According to the email about comparing old and new mid elements, which function is described as rather expensive?

[Passage to read]:
• • • •

Hi Joshi,

Some observations from first glance. Don't loop over both old and new, but only 
new, and only grab the appropriate mid element from old using a match on 
element a. That will eliminate the exponential order. You can use cts functions 
to guarantee you are using indexes to get the appropriate mid from old.

It might also help to declare mid as fragment root, but that does likely create 
a lot of fragments in your database, and can have side-effects on existing 
search code. But saves loading old and new as one big fragment into memory, and 
needing it to be parsed in memory to reach the mid's..

Deep-equal is also rather expensive, if you can swap it with something simpler, 
that might speed things up as well..

Kind regards,
Geert

>


drs. G.P.H. (Geert) Josten
Consultant

Daidalos BV
Hoekeindsehof 1-4
2665 JZ Bleiswijk

T +31 (0)10 850 1200
F +31 (0)10 850 1199

mailto:geert.jos...@daidalos.nl
http://www.daidalos.nl/

KvK 27164984


De informatie - verzonden in of met dit e-mailbericht - is afkomstig van 
Daidalos BV en is uitsluitend bestemd voor de geadresseerde. Indien u dit 
bericht onbedoeld hebt ontvangen, verzoeken wij u het te verwijderen. Aan dit 
bericht kunnen geen rechten worden ontleend.

> From: general-boun...@developer.marklogic.com
> [mailto:general-boun...@developer.marklogic.com] On Behalf Of
> Joshi, Utsav (LNG-CON)

• • • •

[Source data]:
DFT results

vacancy-ordered double perovskite Cs2WCl6 (Fm-3m, #225) | GGA-PBEsol | density of states within about 0.2 eV of the Fermi energy: 1.352 states/eV per atom
InGaPAs (Pm, #6), (0 1 0) surface, 18.3 Å film | HSE06@PBE | calculated minimum vertical band gap: 1.609 eV
CaMg2Sb2 (P-3m1, #164) | GGA-PBEsol | cell volume per atom: 27.8 Å3/atom [measured: volume 28.51 Å³/atom (diffraction)]
Sn3GeO8 (Pmmm), neutral Sn vacancy (site 1 of 3), 24-atom cell, from the pure elements | SevenNet-0 (machine-learned potential) | defect formation energy: 11.21 eV
Ge3Si5C5Sn3 (Pm, #6) | r²SCAN | lattice parameter along the a axis: 6.210 Å | b-axis length: 3.482 Å | lattice parameter c: 11.98 Å | cell angle beta (conventional cell): 99.93 degrees
Ti2PBr (P-6m2, #187), (11-20) surface, 8.4 Å film | vdW-DF2 | E_vac − E_F: 3.57 eV
CdZnO2 (R-3m), Cl substituting for O, 25% Cl | PBE+D4 | density of states within about 0.4 eV of the Fermi energy: 0.087 states/eV per atom
Pb2Si (Imm2, #44), (0 1 0) surface, 13.9 Å film | PET-OMAD-S (machine-learned potential) (remark: doubtful: the cells may differ in a second way, such as a distortion that only some of them made, so their differences needn't come from the stated change) | specific surface energy: -0.08 J/m²
Cd4S2TeSe (Pm) | GGA-PBE | ρ: 5.085 g/cm³ | average nearest-neighbor distance ⟨d_NN⟩: 2.621 Å | average distance d_avg from Se to the 4 nearest atoms: 2.674 Å | average distance d_avg from Te to the 4 nearest atoms: 2.810 Å
In3GaTe2Se2 (P3m1), Sb substituting for Se (next to 3 Ga), 1 in 8 | HSE06 (remark: doubtful: the step to a band edge, which was taken from another method's bands, may not hold here) | calculated HOMO-LUMO gap: 0.000 eV
Hf3Ru3BiAs2 (P3, #143), neutral vacancy on the As sublattice (next to 6 Hf and 3 Ru), 27-atom cell, from the pure elements | GGA-PBE (remark: doubtful: it includes the strain energy of another functional's geometry) | defect formation energy: 2.25 eV
Ag4In2SnSb (Pmm2, #25) | GGA-PBE | density of states within about 0.4 eV of the Fermi energy: 0.374 states/eV per atom
Ru3Pt (Imm2) | MACE-MPA-0 (machine-learned potential) | cell volume per atom: 14.2 Å3/atom
sphalerite ZnSe, (1 1 0) surface, 10.0 Å film | Stillinger-Weber (force field) | specific surface energy: 0.95 J/m² [measured: surface energy 0.6 J/m² ((110) face, fracture energy, fracture experiments)]
PbI2 (P42/mnm) | GGA-PBEsol | calculated minimum vertical band gap: 2.112 eV [measured: PbI2 (P-3m1): band gap 2.4 eV]
bcc Fe | WC | density of states within about 0.2 eV of the Fermi energy: 0.963 states/eV per atom | average Fermi velocity: 4.025 10⁵ m/s | spin polarization near the Fermi level: 46.94 % | largest local spin magnetic moment μ_spin: 2.183 μ_B [measured: ordered moment 2.18 μB (for Fe, net of 3d and 4s parts, neutron diffraction)]
CuGaI4 (I-4, #82), neutral vacancy on the Ga sublattice, 30-atom cell, from the pure elements | GGA-PBE (remark: doubtful: it includes the strain energy of another functional's geometry) | defect formation energy: 3.16 eV
fcc Ag, (1 1 1) surface, 7.2 Å film | LDA | specific surface energy: 1.38 J/m² [measured: Ag (Fm-3m): mean surface energy 1.1 J/m²]
HfWN2 (P-6m2, #187), P dopant on a N site, 1 in 18 | GGA-PBE | lattice parameter along the a axis: 3.087 Å | lattice parameter c: 5.506 Å | average distance from the impurity site to the 7 nearest atoms: 2.515 Å | relative change in volume per atom: 4.580 %
ordered Si0.5Ge0.5 (P-3m1, #164), under -1.2% of biaxial strain in the (0001) plane | GFN1-xTB (tight binding) | calculated HOMO-LUMO gap: 0.000 eV
cubic Laves phase CaIr2, neutral vacancy on the Ca sublattice, 24-atom cell | GGA-PBEsol | average outward movement of the atoms coordinating the defect site: -0.092 Å | largest displacement of a host atom: 0.100 Å
W3Ge2Si4 (C2/m, #12), (0 1 0) surface, 9.1 Å film | GGA-PBE | density of states within about 0.2 eV of the Fermi energy: 0.538 states/eV per atom
TaMoS2Se2 (P-6m2), neutral S vacancy, 24-atom cell | PBE+D3(BJ) | average outward movement of the atoms coordinating the defect site: 0.000 Å | largest displacement of a host atom: 0.082 Å
C49-TiSi2, (0 0 1) surface, 8.9 Å film | GGA-PBEsol | E_vac − E_F: 4.40 eV [measured: TiSi2 (Fddd): work function 4 eV (approximate mid-value of reported values)]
Calculated properties

## MgRhCoSi [F-43m, #216], neutral Mg-on-Co antisite defect (MgCo), 32-atom cell, μ_i = μ_i(pure element)
DFT (r2SCAN) results
E_form: 1.36 eV

## Cd2OS [Pnma, #62], neutral vacancy on the S sublattice (VS), 32-atom cell, μ_i = μ_i(pure element)
DFT (PBEsol) results
E_form: 1.93 eV

## Cs2BaThS4 [P2/m, #10], neutral vacancy on the Cs sublattice (VCs) (site 1 of 2), 32-atom cell, μ_i = μ_i(pure element)
r²SCAN+D4 results
E_form: 3.55 eV

## Ca2CdI6 [C2/m, #12], neutral vacancy on the Ca sublattice (VCa), 27-atom cell, μ_i = μ_i(pure element)
MACE-MPA-0+D3(BJ) (machine-learned potential) results
E_form: 6.33 eV

## Ba3Mn2CoO9 [R3m, #160], neutral vacancy on the Ba sublattice (VBa) (site 1 of 3), 30-atom cell, μ_i = μ_i(pure element)
DFT (PBEsol) results
E_form: 7.81 eV

## ordered In0.75Al0.25P0.75Sb0.25 [Pm, #6], neutral Al-on-Sb antisite defect (AlSb), 32-atom cell, μ_i = μ_i(pure element)
DFT (PBEsol) results
E_form: 1.47 eV

## ordered ScP0.5As0.5 [P4/mmm, #123], neutral As-on-P antisite defect (AsP), 32-atom cell, μ_i = μ_i(pure element)
hybrid DFT (HSE06) results
remark: doubtful: it includes the strain energy of another functional's geometry
E_form: 0.15 eV

## HfTiO4 [Pnc2], neutral Ti vacancy, 24-atom cell, from the pure elements
DFT (PBEsol) results
E_form: 15.98 eV

## MgPb2SnTe4 [P2/m, #10], neutral interstitial Li (Li(i)), 32-atom cell, μ_i = μ_i(pure element)
DFT (r2SCAN) results
E_form: -0.07 eV

## ordered InP0.125As0.75Sb0.125 [Cm, #8], neutral vacancy on the As sublattice (VAs) (site 2 of 6), 32-atom cell, μ_i = μ_i(pure element)
hybrid DFT (HSE06) results
remark: doubtful: it includes the strain energy of another functional's geometry
E_form: 2.73 eV

## MoSn2 [I4/mcm], neutral H interstitial, 24-atom cell, Mo-rich
LAK results
remark: doubtful: it includes the strain energy of another functional's geometry
E_form: 0.60 eV

## Ta2Ru3In [P4/mmm, #123], neutral vacancy on the In sublattice (VIn), 24-atom cell, μ_i = μ_i(pure element)
hybrid DFT (HSE06) results
remark: doubtful: it includes the strain energy of another functional's geometry
E_form: 0.98 eV

## ordered ZnS0.75Te0.25 [P-4m2, #115], neutral vacancy on the Te sublattice (VTe), 32-atom cell, μ_i = μ_i(pure element)
hybrid DFT (HSE06) results
remark: doubtful: it includes the strain energy of another functional's geometry
E_form: 2.74 eV

## Nb3Sb [Pm-3n, #223], neutral vacancy on the Nb sublattice (VNb), supercell size: 32 atoms, chemical potential limit: Sb-rich
DFT (r2SCAN) results
E_form: 2.10 eV

## TlCuSe [P4/nmm, #129], neutral vacancy on the Se sublattice (VSe), 24-atom cell, μ_i = μ_i(pure element)
DFT (LDA) results
remark: doubtful: it includes the strain energy of another functional's geometry
E_form: 1.75 eV

## KSO4 [P-1, #2], neutral O self-interstitial (O(i)), 24-atom cell, μ_i = μ_i(pure element)
SevenNet-0 (machine-learned potential) results
remark: doubtful: it relaxed to a cell whose proportions differ from the given one's by over 8%
E_form: 0.88 eV

## ZrTiGe2O8 [Cm], neutral H interstitial, 36-atom cell, from the pure elements
r²SCAN+D3(BJ) results
E_form: 0.65 eV

## GaAl5As3Sb3 [Pm], neutral Sb vacancy (site 3 of 3), 24-atom cell, from the pure elements
DFT (PBEsol) results
E_form: 3.13 eV

## Zr4NiCu [I422, #97], neutral vacancy on the Ni sublattice (VNi), 24-atom cell, μ_i = μ_i(pure element)
hybrid DFT (HSE06) results
remark: doubtful: it includes the strain energy of another functional's geometry
E_form: 1.77 eV

## V3Cr2Al2 [R-3m], neutral Cr vacancy, 28-atom cell, from the pure elements
PET-OMat-S (machine-learned potential) results
E_form: 1.66 eV

## Ag3SnSe3 [R-3, #148], neutral Se-on-Sn antisite defect (SeSn), 28-atom cell, μ_i = μ_i(pure element)
DFT (PBEsol) results
E_form: 1.67 eV

## YZrSb [I4/mmm, #139], neutral vacancy on the Y sublattice (VY), 30-atom cell, μ_i = μ_i(pure element)
MACE-MPA-0 (machine-learned potential) results
E_form: 2.35 eV

## ScHfZr6 [P-6m2], neutral Zr interstitial, 24-atom cell, from the pure elements
r²SCAN+SOC results
remark: doubtful: it includes the strain energy of another functional's geometry
E_form: 2.92 eV

## inverse Heusler Mn2CoGe [F-43m], neutral Mn-on-Ge antisite, 32-atom cell, from the pure elements
AM05 results
remark: doubtful: it includes the strain energy of another functional's geometry
E_form: 0.95 eV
Simulation summary

- monoclinic WMo₂Ti₃B₆ (C2, No. 5): rev-vdW-DF2 calculated band gap 0.00 eV
- Zr2AuCu (P4/mmm): DFT-r2SCAN DOS near EF (about ±0.2 eV) 1.136 states/eV per atom, average vF 2.644 10⁵ m/s, Drude ħω_p (rms average over x, y and z) 4.187 eV, mean ρ0 × λ over crystal directions 11.25 10⁻¹⁶ Ω m²
- Cd3Hg2ZnS6 (P3m1): DFT-PBEsol elastic tensor component C33 105.6 GPa, elastic tensor component C44 15.66 GPa, ν_VRH 0.369, longitudinal acoustic velocity (polycrystalline average) 3.875 km s⁻¹, vt (polycrystal) 1.768 km s⁻¹, Debye temperature from elastic constants 205.7 K
- L12 zirconium trialuminide (Pm3̄m, No. 221), at 12 GPa: SevenNet-0 (machine-learned potential) (remark: without LO-TO splitting) highest phonon wavenumber at q = 0 (without LO–TO splitting) 337 cm-1
- CuNb2O6 (P-1): DFT-r2SCAN (remark: not the ground state) calculated band gap 1.16 eV; vs expt.: CuNb2O6 (phase not stated): band gap = 1.9 eV
- RhPTe (P213): PET-OMAD-S (machine-learned potential) GH 76.99 GPa, Hill Young's modulus EH 194.9 GPa, elastic tensor component C11 270.1 GPa, elastic tensor component C12 73.38 GPa, elastic tensor component C44 65.31 GPa, ν_VRH 0.266
- tetragonal Ag₂InAu (P4/mmm, No. 123): DFT-HSE06 DOS near EF (about ±0.2 eV) 0.237 states/eV per atom
- monoclinic Ga₂PN (Cm, No. 8): PET-OMAD-S (machine-learned potential) GH 60.09 GPa, Hill Young's modulus EH 152.8 GPa, frequency of the highest optical mode at Γ in the computed cell 558.0 cm-1, E_mix (ref. GaN and GaP, both P63mc) 220.5 meV/atom, ν_VRH 0.271, empirically predicted hardness HV 9.073 GPa
- tetragonal PtNiCr₂N (P4/mmm, No. 123): BEEF-vdW (remark: doubtful: the cell and its end members may not have kept one structure) E_mix (ref. Ni₃PtN and Cr₃PtN, both Pm3̄m) -33.89 meV/atom
- cubic RhAsS (P2₁3, No. 198): DFT-r2SCAN GH 102.3 GPa, Hill Young's modulus EH 251.7 GPa, elastic tensor component C11 338.4 GPa, elastic tensor component C12 63.91 GPa, elastic tensor component C44 83.94 GPa
- monoclinic Ga₂Cd₄AgNaSe₈ (Pm, No. 6): MACE-MPA-0+D3(BJ) (machine-learned potential) mean atomic volume 27.4 Å3/atom
- Al2BPAs2 (P3m1), -0.5% biaxial strain in the (0001) plane: DFT-r2SCAN out-of-plane strain normal to (0001) 0.210 %
- 1T-chromium ditelluride (P3̄m1, No. 164): BEEF-vdW (remark: without LO-TO splitting) highest phonon wavenumber at q = 0 (without LO–TO splitting) 218 cm-1
- cubic AgLuFr₂Br₆ (Fm3̄m, No. 225): DFT-r2SCAN (remark: without LO-TO splitting) highest phonon wavenumber at q = 0 (without LO–TO splitting) 183 cm-1
- Cd2Zn4SeS5 (P1), +1% uniaxial strain along [001]: DFT-r2SCAN ΔE vs. the undeformed cell 0.524 meV/atom, applied uniaxial stress (σ > 0 for tension) 0.771 GPa
- tetragonal SnCs₂Cl₂I₂ (I4/mmm, No. 139): HISS+SOC lowest zone-centre optic mode frequency (negative when imaginary) -100.5 cm-1
- tetragonal GaNaFr₂Cl₅F (I4mm, No. 107): DFT-r2SCAN formation energy -2.06 eV per atom
- hexagonal RbBrF₂ (P6₃/mmc, No. 194), [0001], [11̄00] shear strain component = +1.5%: DD-RSH-CAM calculated direct gap Eg,dir 8.037 eV
- monoclinic RbCl₂ (C2/m, No. 12): DFT-PBEsol mean atomic volume 34.8 Å3/atom
- trigonal Ta₂K₃AsO₉ (P3̄m1, No. 164): DFT-HSE06 calculated band gap 4.26 eV
- cubic AlCuIr₂ (Fm3̄m, No. 225): HSEsol DOS near EF (about ±0.2 eV) 0.513 states/eV per atom, average vF 7.026 10⁵ m/s, GH 126.6 GPa, Hill Young's modulus EH 328.0 GPa, elastic tensor component C11 385.4 GPa, elastic tensor component C12 208.2 GPa
- Ca3N2 (C2/m): DFT-HSE06 calculated direct gap Eg,dir 2.436 eV; vs expt.: Ca3N2 (α, anti-bixbyite, Ia-3): band gap = 1.55 eV
- BaCaBiF (P4/nmm): DFT-r2SCAN formation energy -2.22 eV per atom
- tetragonal Sn₂Zn₄CdMg₅ (I4/mmm, No. 139): PET-OMat-S (machine-learned potential) lowest zone-centre optic mode frequency (negative when imaginary) 31.67 cm-1
- BaLaAg2Sb2 (P-3m1): DFT-PBEsol compression modulus 56 GPa
- tetragonal GaCd₂LiO₄ (I4̄2m, No. 121): DFT-PBEsol calculated direct gap Eg,dir 0.953 eV
- monoclinic Zn₃Mg₃S₂Te₃Se (Cm, No. 8), +2% uniaxial deformation along [010]: PET-OMat-S (machine-learned potential) mean atomic volume 27.3 Å3/atom
- tetragonal AlMg₂Y₃ (P4/mmm, No. 123): SevenNet-l3i5 (machine-learned potential) elastic tensor component C44 30.45 GPa, ν_VRH 0.344, longitudinal acoustic velocity (polycrystalline average) 4.420 km s⁻¹, vt (polycrystal) 2.154 km s⁻¹, Debye temperature from elastic constants 242.8 K
- tetragonal ZnTiSc (P4/nmm, No. 129): HISS mean atomic volume 18.3 Å3/atom
- orthorhombic NiBaO₂ (Cmcm, No. 63), [001], [010] shear strain component = +2.4%: DFT-PBEsol lowest zone-centre optic mode frequency (negative when imaginary) 22.96 cm-1
- rhombohedral Ge₉Si₅ (R3m, No. 160): DFT-PBEsol compression modulus 77 GPa
- TaNbP2 (Pmm2): HSE12s DOS near EF (about ±0.2 eV) 0.071 states/eV per atom, GH 130.4 GPa, Hill Young's modulus EH 326.8 GPa, ν_VRH 0.253, longitudinal acoustic velocity (polycrystalline average) 6.638 km s⁻¹, vt (polycrystal) 3.816 km s⁻¹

• • • •

[Finished task]: Deep-equal.